Think about that, all those powerful Python modules that are out there can be imported and used by SQL Server. Crazy stuff!
But how do we go about installing them into SQL Server? Now I’m a DBA and not a Python wizz so had to do a little digging to figure it out but to be honest, it’s fairly easy.
I don’t know how many other DBAs know that we can install these modules or even how to do it so I thought I’d write up a quick post explaining it.
First things first, you’re going to need to do this from your SQL Server.
Open up a command prompt and navigate to the Python scripts folder, you’ll find that inside the PYTHON_SERVICES directory in your SQL installation location (ie C:\Program Files\Microsoft SQL Server\MSSQL14.MSSQLSERVER\PYTHON_SERVICES)
(or in the case of my Python test instance…)
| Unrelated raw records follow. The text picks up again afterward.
crystal, space group, system, theory, remark, result
Cu dissolved in Ti at 600 K, -, -, ML-r²SCAN, -, Gibbs energy of GB segregation -0.40 eV
ZrGa2/InAlP2(001) interface, -, -, ML-r²SCAN with HSE06 band edges, this method failed a lab check, Schottky barrier to the conduction band 0.98 eV
InAlAs (25% In)/AlGaAs (6.25% Al) heterojunction grown on InP(001), -, -, ML-HSE06+SOC, this method failed a lab check, E_v(In0.25Al0.75As) - E_v(Al0.0625Ga0.9375As) -0.48 eV
ordered Hf0.5Ti1.5C, P-3m1, (01-12) slab, ML-RPBE, -, RPBE adsorption energy of C 0.37 eV
RhTa2Ti, F-43m, -, ML-r²SCAN, -, bulk modulus B 206 GPa
calcium pyrotantalate, Fd-3m, H in an interstitial position, "an ML model of the study of a defect (r²SCAN, against HSE06's band edges)", further charges may be stable, ΔE_f of the defect at midgap under optimal growth conditions for its formation 0.61 eV
AgCu2Ga7, P4/mnc, -, ML-r²SCAN, -, shear modulus μ 26.6 GPa
Te64Zr36 glass, -, -, ML-r²SCAN+rVV10, a learned potential made the glass, dens. 5.68 g/cm3
Li6LaMg3Np2Se12, C2, N on Np's site, ML-r²SCAN+rVV10 with HSE06 band edges, further charges may be stable, (0/1-) defect level above the top of the valence band 1.01 eV
Nb2Se/β-Ga2O3(001) interface, -, -, ML-r²SCAN with HSE06 band edges, this method failed a lab check, Schottky barrier to the conduction band 0.10 eV
α-BaHfO8P2, -, "single Ba ↔ Hf site swap, charge: 0", ML-r²SCAN, -, close anti-site pair energy 4.96 eV
interface between Ag(001) and scheelite-structured PbWO4(001), -, -, ML-r²SCAN+rVV10 with HSE06 band edges, -, Schottky barrier to the conduction band 1.09 eV
Sb41P40In19 glass, -, -, ML-r²SCAN+rVV10, a learned potential made the glass, formation energy per atom -0.06 eV per atom
InO6Rh2Y, C2/c, -, ML-DD-r²SCANH with spin-orbit coupling, -, estimated bandgap energy 2.73 eV
Cl2H16O8Te22, P-1, -, ML-r²SCAN+rVV10, -, hole mass 1.35 m0
N9H14O5, P21, -, ML-r²SCAN+rVV10, -, effective mass of electrons 21.0 m0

Surrogate-model predictions for possibly hypothetical materials:

Within ML-DFT-r2SCAN, ZrTl2PdI2Cl6 (space group #225) is found to have a r2SCAN high-frequency relative permittivity of 4.84.

Within ML-DFT-r2SCAN, Al4In3Ga2S15 (space group #139) is found to have a formation energy of -0.86 eV/atom.

hexagonal perovskite Ba5Nb4O15 (0001) on monoclinic Ga2S3 (010) was studied in ML-r²SCAN+rVV10 (remark: this method failed a lab check), where its work per unit area to separate the interface into two free surfaces equals 0.60 J/m2.

La5Ga4Pt4 (space group #87) was studied in ML-DFT-r2SCAN, where its formation energy equals -1.04 eV/atom.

Once there, you can easily install your modules using ‘pip’. I had no idea what that was either but it turns out that it’s a funky little bit of kit that goes out to the Python Package Index (some mystical cloud location where all the Python goodness lives, known as PyPi by the cool, dev types), downloads and installs modules for you.
how I imagine PyPi looks
pip install ModuleName
hit enter and your module will download and install, ready for you to have all sorts of fun with.
For a full list and details of the Python modules that are available to you, check out https://pypi.org
That’s just a quickie but hopefully it’ll start you thinking about all the possibilities that Python gives us.